Friday, January 13, 2012

NY Times Editorial: Supreme Court Decision about "Ministerial Exceptions" Unwise

Though some Catholic centrist commentators have sought to portray the recent Supreme Court decision recognizing a "ministerial exception" as a "big win," the New York Times thinks otherwise.  In the view of the Times, the ruling defers to religious bodies in a "sweeping way" that is likely to serve neither the best interests of religious groups or of society at large.  

The Times editorial concludes,

The court’s conception of the ministerial role is more encompassing than it has been defined by state and federal appellate courts.
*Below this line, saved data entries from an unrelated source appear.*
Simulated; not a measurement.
{"formula": "Sc2C", "space_group": "R-3m", "property": "electric field gradients and quadrupole couplings", "method": {"name": "r²SCAN", "program": "dft", "known_error": "In our tests on 74 crystals, none a known magnet or with a U, 83 quadrupole couplings lay typically 10% from the measured ones, but small ones can be far off, and in four salts with nearly degenerate d orbitals Fe's Mössbauer splittings were mostly 1.6 to 3 times too large."}, "notes": ["The gradients are for atoms at rest. Vzz is the tensor's principal value of largest size. A coupling is the size of eQVzz/h, for the isotope's tabulated quadrupole moment Q (Stone, IAEA, INDC(NDS)-0833, 2021).", "The gradients are those of the magnetic state, whose order, uneven filling of the orbitals or slight distortion can give a site a gradient or an asymmetry that the structure's symmetry forbids. Where it makes a site's atoms differ, the largest is given. An NQR line leaves out the hyperfine field of that order, which would split it."], "caution": "Some of these results are doubtful; see the notes after them.", "structure": {"cell": {"a": 3.333, "c": 16.594}, "sites": [["Sc", "6c", 0, 0, 0.2593], ["C", "3a", 0, 0, 0]], "relaxed_in": "r²SCAN", "starting_structure": "a calculated one from the Open Quantum Materials Database"}, "values": {"sites": {"Sc": {"Vzz_1e21_V_per_m2": -0.06, "asymmetry": 0.0, "Vzz_axis": "along c", "isotope": "45Sc", "quadrupole_coupling_size_MHz": 0.324, "highest_NQR_line_MHz": 0.069}, "C": {"Vzz_1e21_V_per_m2": 0.78, "asymmetry": 0.0}}}, "ground_state": {"method": "r²SCAN", "program": "dft", "energy_above_hull_meV_per_atom": 0, "magnetic_order": "ferromagnetic", "kind_of_order_is_decided_in_this_method": false}, "notes_on_the_results": {"notes": ["At C, a coarser mesh of k-points may change the gradient by up to a quarter, or by 0.04 × 10²¹ V/m² where it is small.", "The remaining notes are on the crystal's structure and ground state.", "Learned potentials relaxed some other structures of this formula and put them higher, and DFT didn't calculate them, so one may still be lower.", "The magnetic order is undecided, since the lowest states are too close to rank with confidence. DFT often gives a metal weak moments that the real one lacks, so this one's may not be real."]}, "run_times": {"this_property": ["r²SCAN single point with electric field gradients, 2 runs (3 atoms, spin-polarised): 25 s (8,000 k-points) and 47 s (19,652 k-points) on 16 vCPUs (AMD EPYC)."]}}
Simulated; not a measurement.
{"formula": "Mg2TiO4", "space_group": "P4_122", "property": "Pockels effect", "method": {"name": "r²SCAN perturbation theory for χ⁽²⁾, the Raman tensors, the Born charges and the vibrations at Γ, in a clamped cell at 0 K and at low optical frequency", "program": "The DFT code, with our own scripts for combining those by Veithen, Gonze and Ghosez's formula", "known_error": "In our tests on ten bulk crystals with gaps over 1.5 eV in r²SCAN, a main entry was typically 16% from the measured one and 0.6 to 1.3 times it, but three or four times off against films of AlN and GaN, and other entries were rougher."}, "notes": ["r is in Voigt's notation, with x, y and z along a, b and c. Symmetry gives the entries that aren't listed, and all change sign in the inverted crystal.", "Each largest value is over all polarisations of the light and directions of the field. The field's sense, which isn't given, is the one that makes r positive, and its parts' signs follow that.", "A field E changes the refractive index n by −n³rE/2.", "The remaining notes are on the crystal's structure and ground state.", "In a wide-gap oxide of Ti, V, Nb, Ta, Mo or W, the gap in r²SCAN is typically 0 to 15% below the measured edge of absorption, by our tests."], "structure": {"cell": {"a": 5.978, "c": 8.395}, "sites": [["Mg", "4a", 0, 0.2484, 0], ["Mg", "4c", 0.2521, 0.2521, 0.375], ["Ti", "4b", 0.5, 0.2365, 0], ["O", "8d", 0.0265, 0.2627, 0.7523], ["O", "8d", 0.2607, 0.4831, 0.9834]], "relaxed_in": "r²SCAN", "starting_structure": "a calculated one from the Materials Cloud three-dimensional crystals database, as copied in the data set Massive Atomic Diversity"}, "values": {"largest_r_pm_per_V": 0.34, "largest_n3r_pm_per_V": 2.5, "largest_n3r_over_the_permittivity_along_the_field_pm_per_V": 0.19, "of_the_largest_r": {"light_polarised": "at θ = 45° from z, at any φ", "field": "at θ = 90° from z and at the light's φ plus 90°", "electrons_part_pm_per_V": 0.0, "ions_part_pm_per_V": 0.34, "clamped_permittivity_along_the_field": 13.0, "vibrations_that_give_most": [{"frequency_cm-1": 406, "part_pm_per_V": 0.35, "kinetic_energy": "54% on O and 42% on Mg"}, {"frequency_cm-1": 336, "part_pm_per_V": 0.19, "kinetic_energy": "67% on O, 18% on Mg and 15% on Ti"}]}, "r_pm_per_V": {"r41": -0.34}, "electrons_parts_pm_per_V": {"r41": 0.0}, "ions_parts_pm_per_V": {"r41": -0.34}, "refractive_indices_for_light_polarised": {"across c": 1.938, "along c": 1.965}}, "measured": ["Measured on Mg2TiO4 (cubic, Fd-3m): refractive index 1.959 (at 589 nm)."], "ground_state": {"method": "r²SCAN", "program": "dft", "energy_above_hull_meV_per_atom": 5, "magnetic_order": "none"}, "notes_on_the_results": {"notes": ["The electrons' response keeps r²SCAN's own gap, which is about 4.0 eV on its k-mesh, though a mesh can miss the band edges. The cell is clamped, as above its acoustic resonances, so the part that a piezoelectric strain adds is left out.", "The product n³r is largest for about the same light and field as r.", "The ratio of n³r to the clamped permittivity along the field is largest for about the same light and field as r."]}, "run_times": {"this_property": ["r²SCAN DFPT Raman tensors and χ⁽²⁾ with their ground state (28 atoms, 18 k-points, 4×4×4 k-mesh for the field's response in a reduced basis): 6.6 min on 16 vCPUs (AMD EPYC).", "r²SCAN DFPT Γ-point phonons, permittivity and Born charges with their ground state (28 atoms, 36 k-points): 5.8 min on 16 vCPUs (AMD EPYC).", "Together these used 3.3 vCPU-hours."]}}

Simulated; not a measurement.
{"formula": "Ge4SeS3", "space_group": "Pm", "property": "lattice thermal conductivity", "of": {"temperature_K": 300}, "method": {"name": "harmonic phonons by finite displacements in r²SCAN+rVV10", "program": "Our DFT code for the forces and phonopy 4.13 for the interpolation, with our own scripts for the force constants and sums", "known_error": "In our tests of r²SCAN, 11 of 136 crystals with a measured structure had an imaginary mode, and in 7 crystals whose lowest mode was at 20i to 73i cm⁻¹, VASP's lay within 9 cm⁻¹ of it."}, "caution": "The crystal's structure or ground state is in some doubt; see the notes after the results.", "structure": {"cell": {"a": 4.626, "b": 3.655, "c": 10.96, "beta": 90.07}, "sites": [["Ge", "1a", 0, 0, 0], ["Ge", "1a", 0.4955, 0, 0.3824], ["Ge", "1b", -0.0785, 0.5, 0.4843], ["Ge", "1b", 0.4126, 0.5, 0.8984], ["Se", "1a", 0.7201, 0, 0.8028], ["S", "1a", 0.2169, 0, 0.5641], ["S", "1b", 0.1998, 0.5, 0.3031], ["S", "1b", 0.6994, 0.5, 0.0768]], "relaxed_in": "r²SCAN+rVV10", "starting_structure": "a calculated one from the Open Quantum Materials Database"}, "values": {"conductivity_W_per_m_K": null}, "ground_state": {"method": "r²SCAN+rVV10", "program": "our DFT code", "energy_above_hull_meV_per_atom": 74, "magnetic_order": "none"}, "notes_on_the_results": {"notes": ["No conductivity was calculated, since the Boltzmann equation needs every phonon to be real.", "There are imaginary modes at 2 of the 8 wavevectors that were calculated. The lowest calculated mode is 26i cm⁻¹ at Γ. It has 61% of its kinetic energy on Ge, 24% on S and 14% on Se, and moves the atoms mostly along b. So the crystal would distort at 0 K, unless zero-point motion prevents it. Heat can make such a structure stable, which harmonic phonons can't show.", "The remaining notes are on the crystal's structure and ground state.", "The crystal's relaxation moved far from the starting structure.", "At its size, the gap in r²SCAN+rVV10 is typically 20 to 40% too narrow, by our tests, and can be under half the real one."]}, "run_times": {"this_property": ["Our DFT code, r²SCAN+rVV10 single point, 129 runs: from 13 s (8 atoms, 288 k-points) to 71 s (16 atoms, 144 k-points) on 16 vCPUs (AMD EPYC), summing to 66 min.", "Our DFT code, r²SCAN DFPT permittivity and Born charges with their ground state (8 atoms, 120 k-points, 280-point k-mesh for the density and further k-points of its own for the field's response): 1.9 min on 16 vCPUs (AMD EPYC).", "phonopy, phonon spectrum and thermal properties from given force constants (8 atoms): 3 s on 4 vCPUs (Intel Xeon).", "phonopy, phonon density of states from given force constants (8 atoms): 2 s on 4 vCPUs (Intel Xeon).", "Together these used 18 vCPU-hours."]}}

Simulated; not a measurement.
{"formula": "Ca2Rh4SbAs3", "space_group": "P-4m2", "property": "Mössbauer parameters", "of": {"nucleus": "121Sb"}, "method": {"name": "r²SCAN", "program": "dft", "known_error": "In our tests its isomer shifts missed 16 measured ones by 0.5 mm/s on average, and its quadrupole couplings missed 83 measured ones of various elements, three of them Sb's, by 10% in the median."}, "notes": ["The parameters are for atoms at rest. Velocities are for the γ ray of 37.13 keV. The coupling is eQVzz, for the ground level's tabulated quadrupole moment Q of −543 mb (Stone, IAEA, INDC(NDS)-0833, 2021).", "The isomer shift is against InSb, from the density at the nucleus by a straight line that is fitted to the measured shifts of 16 sites. In our tests that line put InSb itself at +0.47 mm/s, and not at zero. How well it ranks similar crystals hasn't been tested.", "Spin–orbit coupling is left out, which can move the gradients at and beside Sb. In our tests it moved some heavy elements' by next to nothing, and Bi's in Bi₂Se₃ by over half."], "structure": {"cell": {"a": 4.224, "c": 10.446}, "sites": [["Ca", "2g", 0, 0.5, 0.242], ["Rh", "1a", 0, 0, 0], ["Rh", "1b", 0.5, 0.5, 0], ["Rh", "2g", 0, 0.5, 0.64], ["Sb", "1c", 0.5, 0.5, 0.5], ["As", "1d", 0, 0, 0.5], ["As", "2g", 0, 0.5, 0.8702]], "relaxed_in": "r²SCAN", "starting_structure": "a calculated one from the Alexandria database"}, "values": {"sites": {"Sb": {"isomer_shift_mm_per_s": 0.82, "quadrupole_coupling_mm_per_s": 9.1, "Vzz_1e21_V_per_m2": -20.7, "asymmetry": 0, "Vzz_axis": "along c"}}}, "ground_state": {"method": "r²SCAN", "program": "dft", "energy_above_hull_meV_per_atom": 84, "magnetic_order": "none"}, "notes_on_the_results": {"notes": ["By Löwdin's projections, Sb's valence shell holds 1.54 s and 3.26 p electrons, of which the p orbital along the axis of Vzz holds 1.27 electrons, and the two across it 1.00 each on average. These counts move charge from anions to cations, so they compare only between sites with like neighbours, and to about 0.03 electron. In our tests such counts followed large changes of a gradient, but not always those of about 10%. In a few test crystals an s electron was worth about −19 mm/s of shift, and a p electron +1."]}, "run_times": {"this_property": ["r²SCAN single point with electric field gradients (10 atoms, 2,250 k-points): 35 s on 16 vCPUs (AMD EPYC).", "r²SCAN single point with electric field gradients (10 atoms, 968 k-points): 55 s on 4 vCPUs (AMD EPYC).", "r²SCAN single point (10 atoms, 486 k-points): 50 s on 4 vCPUs (AMD EPYC).", "Together these used 16 vCPU-minutes."]}}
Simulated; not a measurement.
{"formula": "Na6Nb8O15(PO4)5", "space_group": "R32", "property": "magnetic ground state among collinear orders", "method": {"name": "r²SCAN", "program": "dft", "known_error": "On insulators without a U in our tests, it told rightly whether a magnet has a net moment or is an antiferromagnet in 124 of 135, missed measured ordered moments by 0.4 μB on average, and gave an order to 9 of 22 that really have none. Its competing phases and elements may have used any of our builds. Put on one zero, their energies agreed within 0.13 meV per atom in nine of ten, but about one magnetic run in fifty ended in another state."}, "notes": ["The moments are spins alone, and a site's is that within a sphere whose radius is about 0.4 of its atom's shortest bond.", "A label such as Nb2 counts that element's sites, in the structure's order."], "caution": "Some of these results are doubtful; see the notes after them.", "structure": {"cell": {"a": 8.933, "c": 30.089}, "sites": [["Na", "9d", 0.7853, 0, 0], ["Na", "9e", 0.5748, 0, 0.5], ["Nb", "6c", 0, 0, 0.2634], ["Nb", "18f", 0.01, 0.243, 0.5633], ["P", "6c", 0, 0, 0.0955], ["P", "9d", 0.4393, 0, 0], ["O", "6c", 0, 0, 0.0457], ["O", "9e", 0.2335, 0, 0.5], ["O", "18f", 0.015, 0.8307, 0.4309], ["O", "18f", 0.0228, 0.1949, 0.7676], ["O", "18f", 0.0387, 0.2903, 0.6315], ["O", "18f", 0.059, 0.859, 0.3105], ["O", "18f", 0.076, 0.183, 0.1156]], "relaxed_in": "r²SCAN", "starting_structure": "a measured one from the Crystallography Open Database"}, "values": {"magnetic_order": "ferromagnetic", "kind_of_order_is_decided_in_this_method": false, "net_moment_μB_per_formula_unit": 1.0, "magnetisation_T": 0.017, "site_moments_μB": {"Nb2": 0.08}, "list_of_orders": [{"order": "parallel spins", "energy_meV_per_magnetic_atom": 0}, {"order": "no moments", "energy_meV_per_magnetic_atom": 10.9}]}, "ground_state": {"method": "r²SCAN", "program": "dft", "energy_above_hull_meV_per_atom": 0}, "notes_on_the_results": {"notes": ["No state with opposed spins was obtained to compare with parallel ones, so the kind of order isn't decided.", "By their coarse meshes of k-points, the list's energies can be several meV off.", "The pairs that O bridges at over 140° are Nb–O–Nb at 3.68 Å (147°) and 3.81 Å (178°).", "This is the lowest state found from nine collinear starts. The list's distances and energies, per magnetic atom, are from rougher runs with fewer k-points, on the structure relaxed from parallel spins. With the full k-points, and relaxed only where that promised a gain, the best other state lies 11.0 meV per magnetic atom higher. The atoms that count as magnetic here are 3/4 of the Nb.", "In r²SCAN, a gap as narrow as this crystal's is often half the real one, or less."]}}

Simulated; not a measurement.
{"formula": "Ta6Mo2Rh", "space_group": "C2/m", "property": "Bader charges", "method": {"name": "r²SCAN, with Bader's analysis of the density", "program": "our DFT code", "known_error": "In our tests on over 100 crystals, our DFT code's and VASP's mean charges of an element differed by 0.01 e in the median, and by about 0.3 e at most, in perchlorates, where our DFT code's match a calculation with all the electrons."}, "notes": ["A Bader charge is not an oxidation state: in a salt it's usually smaller, and in an alloy it also counts how the atoms share the space.", "Our own script averages the atoms' charges, and gives any maximum of the density on a bond between two like atoms of a non-metal or metalloid to those atoms.", "Electrons between the atoms, as in an electride, count as an atom's unless the density has a maximum there.", "The values leave out spin–orbit coupling."], "structure": {"cell": {"a": 13.395, "b": 4.532, "c": 5.433, "beta": 112.78}, "sites": [["Ta", "4i", 0.1148, 0, 0.5504], ["Ta", "4i", 0.2225, 0, 0.1235], ["Ta", "4i", 0.4469, 0, 0.2173], ["Mo", "4i", 0.3358, 0, 0.6708], ["Rh", "2a", 0, 0, 0]], "relaxed_in": "r²SCAN", "starting_structure": "a guess, made by putting other elements into another crystal's structure, and relaxing or resizing it with learned potentials"}, "values": {"mean_charges_e": {"Ta": 0.43, "Mo": -0.56, "Rh": -1.46}, "mean_basin_volumes_Å3": {"Ta": 16.2, "Mo": 17.6, "Rh": 19.4}}, "ground_state": {"method": "r²SCAN", "program": "our DFT code", "energy_above_hull_meV_per_atom": 0, "magnetic_order": "none"}, "run_times": {"this_property": ["Our DFT code, r²SCAN single point with Bader charges (9 atoms, 576 k-points): 19 s on 16 vCPUs (AMD EPYC)."]}}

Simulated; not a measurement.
{"formula": "KCu3S2", "space_group": "C2/m", "property": "the gap in a hybrid made for molecules, with unscreened exchange at long range", "method": {"name": "a long-range corrected hybrid, starting from the crystal as relaxed in r²SCAN", "program": "dft", "settings": {"hybrid": "CAM-B3LYP"}, "run_in": "CAM-B3LYP", "as_run": ["The DFT code calculated the crystal as relaxed in r²SCAN, with no atom moved, in CAM-B3LYP, which has 19% exact exchange at short range and 65% at long range, with parameters fitted to molecules."], "in_general": "CAM-B3LYP (Yanai et al., 2004) and LC-ωPBE (Vydrov and Scuseria, 2006) lack a crystal's screening. Spin–orbit coupling and zero-point motion are left out. Allowing for those, in our tests CAM-B3LYP's gaps were 1 to 3 eV too wide in semiconductors and main-group oxides, and LC-ωPBE's 4 to 5, reaching 5 and 7 with partly filled d shells. CAM-B3LYP was within about 1 eV in alkali halides and alkaline-earth fluorides. The DFT code gives the levels and the moments. Our own scripts find the band edges, taking levels between the k-mesh's points from a like hybrid of shorter range."}, "notes": ["The DFT code calculated the crystal as relaxed in r²SCAN, with no atom moved, in CAM-B3LYP, which has 19% exact exchange at short range and 65% at long range, with parameters fitted to molecules."], "values": {"band_gap_by_CAM-B3LYP_in_eV": 4.29}, "structure": {"cell": {"a": 14.52, "b": 3.869, "c": 8.246, "beta": 113.04}, "sites": [["K", "4i", 0.1338, 0, 0.0434], ["Cu", "4i", 0.0649, 0, 0.4115], ["Cu", "4i", 0.31, 0, 0.5799], ["Cu", "4i", 0.4061, 0, 0.3614], ["S", "4i", 0.1935, 0, 0.691], ["S", "4i", 0.4774, 0, 0.7589]], "relaxed_in": "r²SCAN", "starting_structure": "a measured one from the Crystallography Open Database"}, "notes_on_the_results": {"notes": ["Band gap (CAM-B3LYP): 4.29 eV, indirect, from the zone-boundary point k = (1, 0, −0.5) to Γ. The least direct gap is 4.36 eV, at Γ. r²SCAN's own gap is 0.77 eV, and its least direct gap is 0.85 eV. Here k is in the reciprocal axes of the conventional cell."]}, "run_times": {"this_calculation": ["CAM-B3LYP single point (12 atoms, 80 k-points): 1.9 min on 16 vCPUs (AMD EPYC).", "The DFT code, double-range-separated hybrid single point with band energies (12 atoms, 80 k-points, bands at 3 k-points): 4.2 min on 16 vCPUs (Intel Xeon).", "Together these used 98 vCPU-minutes."]}}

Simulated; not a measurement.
{"formula": "Ba2Au4Zn3In", "space_group": "P-4m2", "property": "Bader charges", "method": {"name": "r²SCAN, with Bader's analysis of the density", "program": "our DFT code", "known_error": "In our tests on over 100 crystals, our DFT code's and VASP's mean charges of an element differed by 0.01 e in the median, and by about 0.3 e at most, in perchlorates, where our DFT code's match a calculation with all the electrons."}, "notes": ["Sites are numbered by element in the order of the structure's list, and are given only where an element's atoms differ by 0.05 e or more.", "A Bader charge is not an oxidation state: in a salt it's usually smaller, and in an alloy it also counts how the atoms share the space.", "Our own script averages the atoms' charges, and gives any maximum of the density on a bond between two like atoms of a non-metal or metalloid to those atoms.", "Electrons between the atoms, as in an electride, count as an atom's unless the density has a maximum there.", "The values leave out spin–orbit coupling."], "values": {"mean_charges_e": {"Ba": 1.34, "Au": -0.97, "Zn": 0.28, "In": 0.35}, "charges_of_unlike_sites_e": {"Au1": -0.81, "Au2": -0.81, "Au3": -1.13, "Zn1": 0.22, "Zn2": 0.31}, "mean_basin_volumes_Å3": {"Ba": 26.1, "Au": 28.1, "Zn": 16.4, "In": 22.1}}, "structure": {"cell": {"a": 4.756, "c": 10.43}, "sites": [["Ba", "2g", 0, 0.5, 0.2373], ["Au", "1a", 0, 0, 0], ["Au", "1b", 0.5, 0.5, 0], ["Au", "2g", 0, 0.5, 0.6353], ["Zn", "1c", 0.5, 0.5, 0.5], ["Zn", "2g", 0, 0.5, 0.8864], ["In", "1d", 0, 0, 0.5]], "relaxed_in": "r²SCAN", "starting_structure": "a calculated one from the Alexandria database"}, "ground_state": {"method": "r²SCAN", "program": "our DFT code", "energy_above_hull_meV_per_atom": 21, "magnetic_order": "none"}, "run_times": {"this_property": ["Our DFT code, r²SCAN single point with Bader charges (10 atoms, 384 k-points): 39 s on 4 vCPUs (AMD EPYC)."]}}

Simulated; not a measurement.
{"formula": "CsRbCu2F8", "space_group": "I-4", "property": "Bader charges", "method": {"name": "r²SCAN, with Bader's analysis of the density", "program": "our DFT code", "known_error": "In our tests on over 100 crystals, our DFT code's and VASP's mean charges of an element differed by 0.01 e in the median, and by about 0.3 e at most, in perchlorates, where our DFT code's match a calculation with all the electrons."}, "notes": ["A Bader charge is not an oxidation state: in a salt it's usually smaller, and in an alloy it also counts how the atoms share the space.", "Our own script averages the atoms' charges, and gives any maximum of the density on a bond between two like atoms of a non-metal or metalloid to those atoms.", "The remaining notes are on the crystal's structure and ground state.", "In our tests on oxides and fluorides of Cu or Ag that is beyond divalent, the gap in r²SCAN was typically 45 to 65% narrower than HSE06's, which may itself be too wide."], "structure": {"cell": {"a": 6.037, "c": 10.808}, "sites": [["Cs", "2a", 0, 0, 0], ["Rb", "2c", 0, 0.5, 0.25], ["Cu", "2b", 0, 0, 0.5], ["Cu", "2d", 0, 0.5, 0.75], ["F", "8g", 0.0038, 0.2897, 0.4929], ["F", "8g", 0.0791, 0.7792, 0.7526]], "relaxed_in": "r²SCAN", "starting_structure": "a calculated one from the Alexandria database"}, "values": {"mean_charges_e": {"Cs": 0.94, "Rb": 0.93, "Cu": 1.57, "F": -0.63}, "mean_basin_volumes_Å3": {"Cs": 33.7, "Rb": 25.4, "Cu": 9.9, "F": 14.8}}, "ground_state": {"method": "r²SCAN", "program": "our DFT code", "energy_above_hull_meV_per_atom": 57, "magnetic_order": "none"}, "run_times": {"this_property": ["Our DFT code, r²SCAN single point with Bader charges (12 atoms, 200 k-points): 31 s on 4 vCPUs (Intel Xeon)."]}}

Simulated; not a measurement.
{"formula": "BaAg2SiSeS3", "space_group": "P1", "property": "band gap under pressure", "method": {"name": "r²SCAN, from cells of slightly less and more volume with the shape and atoms relaxed, at 0 K", "program": "dft", "known_error": "In our tests of r²SCAN on nine mostly stiff crystals without moments, the gap's dE/d ln V was on average 1.0 eV from the measured one and its dE/dP 7 meV per GPa, though a soft crystal's error per GPa can be many times that."}, "notes": ["The remaining notes are on the crystal's structure and ground state.", "r²SCAN puts Cu's and Ag's filled d levels too high, so such a compound's gap is typically 0.6 to 1.1 eV too narrow, and can close."], "caution": "Some of these results are doubtful; see the notes after them.", "values": {"gap_slope_with_pressure_meV_per_GPa": -36.8, "gap_slope_with_log_volume_eV": 1.43, "least_direct_gap_slope_with_log_volume_eV": null, "hydrostatic_bulk_modulus_GPa": 38.8}, "structure": {"cell": {"a": 6.281, "b": 6.321, "c": 6.324, "alpha": 112.42, "beta": 115.09, "gamma": 100.22}, "sites": [["Ag", "1a", 0, 0, 0], ["Ag", "1a", 0.4065, 0.3794, 0.0031], ["Ba", "1a", 0.1975, 0.6912, 0.4895], ["Si", "1a", 0.7175, 0.2086, 0.5144], ["Se", "1a", 0.3735, 0.8588, 0.1276], ["S", "1a", 0.0491, 0.1761, 0.514], ["S", "1a", 0.6756, 0.5319, 0.5027], ["S", "1a", 0.7337, 0.2253, 0.8648]], "relaxed_in": "r²SCAN", "starting_structure": "a calculated one from the Open Quantum Materials Database"}, "ground_state": {"method": "r²SCAN", "program": "dft", "energy_above_hull_meV_per_atom": 6, "band_gap_eV": 1.23, "magnetic_order": "none"}, "notes_on_the_results": {"notes": ["With 2% less and more volume (steps of 0.02 in ln V), and the shape and atoms relaxed, the pressure changes by +0.83 and −0.72 GPa, which is a bulk modulus of 38.8 GPa. Each 1% of volume changes a by 0.35%, b by 0.35% and c by 0.36%, and the angles too.", "The r²SCAN gap changes by −25 meV when squeezed and by +32 meV when stretched, so dE/d ln V is 1.43 eV and dE/dP is −36.8 meV per GPa.", "The least direct gap changes by −19 meV when squeezed and by +27 meV when stretched. Those make no single slope. The squeezed side alone gives a dE/d ln V of 0.93 eV and the stretched side 1.35, and neither counts as a result."]}, "run_times": {"this_property": ["r²SCAN relaxation in a fixed cell, 11 runs (8 atoms, 6×6×6 k-mesh): from 20 s (3 steps) to 38 s (5 steps) on 16 vCPUs (AMD EPYC), summing to 5.4 min.", "r²SCAN single point with band energies, 3 runs (8 atoms, 4×4×4 k-mesh, bands at 106 k-points): 39 to 41 s each on 4 vCPUs (AMD EPYC), summing to 2.0 min.", "Together these used 94 vCPU-minutes."]}}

Its sweeping deference to churches does not serve them or society wisely.

As I've noted in my two postings about the court decision (see also here), the ruling is written in such a way that it appears to apply not only to such official representatives of a religious group as an ordained minister, but also to any representative deemed by that group to represent it in some official capacity.  As the Times editorial notes, this gives religious groups a broad "right" to discriminate in hiring and firing decisions within the institutions they control.

It defers to religious bodies, as the conclusion rightly notes, in a way that jettisons a long tradition of legal and governmental defense of the rights of protected minorities--even (and especially) in institutions owned by religious bodies.  The ruling concedes to religious bodies a "right" to discriminate that is not permitted to any other groups under the law, and it therefore moves against the longstanding trajectory of precedent-setting legal rulings that seek to extend rights to marginalized minority groups:

Although the court does not provide much guidance on how to proceed in future lawsuits against churches as employers, the ruling has broad sweep. It abandons the court’s longtime practice of balancing the interest in the free exercise of religion against important government interests, like protection against workplace bias or retaliation. With a balancing test, courts consider whether a general law, if applied to a religious institution, would inhibit its freedom more broadly than justified and, in those circumstances, courts could exempt the church.

What the Supreme Court recognizes--the existence of a special, unique "right" to discriminate on the part of religious groups--is something that the U.S. Catholic bishops have been demanding for some time, in their increasingly shrill confrontations with the Obama administration.  As I have noted in posting after posting about this issue, the U.S. Catholic bishops were signatories to a letter to the administration in 2010, demanding the "right" to practice discrimination in hiring and firing decisions in religious institutions.

When the Obama administration announced that it would no longer defend the Defense of Marriage Act because DOMA enshrines insupportable discrimination in law against a minority group, the U.S. bishops responded with another assertion of their special, unique "right" to discriminate on grounds of sexual orientation.  And so the Times editorial is correct, it seems to me, when it expresses concern about the sweeping and undefined scope of what the Supreme Court decision has just permitted to religious groups--and about the damage that this sweeping deference may do both to religious groups and to society as a whole.  Since--as the editorial also rightly notes--the decision also represents a decision on the part of the highest court in the land to adopt a hands-off approach to cases involving discrimination in which religious bodies are doing the discriminating, and thereby abandons legal precedents defending minorities against discrimination even when religious groups are involved.

And so I repeat the question I've kept asking ever since this ruling was handed down and Michael Sean Winters published a notice about it in National Catholic Reporter with the title "Big Win at SCOTUS": a big win for whom?  And in what particular battle?

This ruling hardly seems a big win for minority groups, if one of the underlying intents of folks like the U.S. Catholic bishops is to use it to continue pushing their "right" to discriminate whenever they wish to assert that God blesses their discrimination.  It hardly seems a win for gay and lesbian citizens, since the laserlike focus of that demand of the USCCB of a special "right" to discriminate is quite specifically on LGBT citizens.  

And it surely isn't much of a win for churches like the Catholic church that want to tell the public they represent the redemptive, all-embracing love of Christ in the world--a love that reached out particularly to those on the margins and brought them in.  

A big win for whom, Michael?  And what's the battle we're fighting with this language of "wins"?  Who's on what side?  And why is the approach of the Catholic bishops of the U.S. to their brothers and sisters who are gay always configured as a battle in which there have to be winners and losers?

How does that have anything at all to do with Jesus and what church is supposedly all about?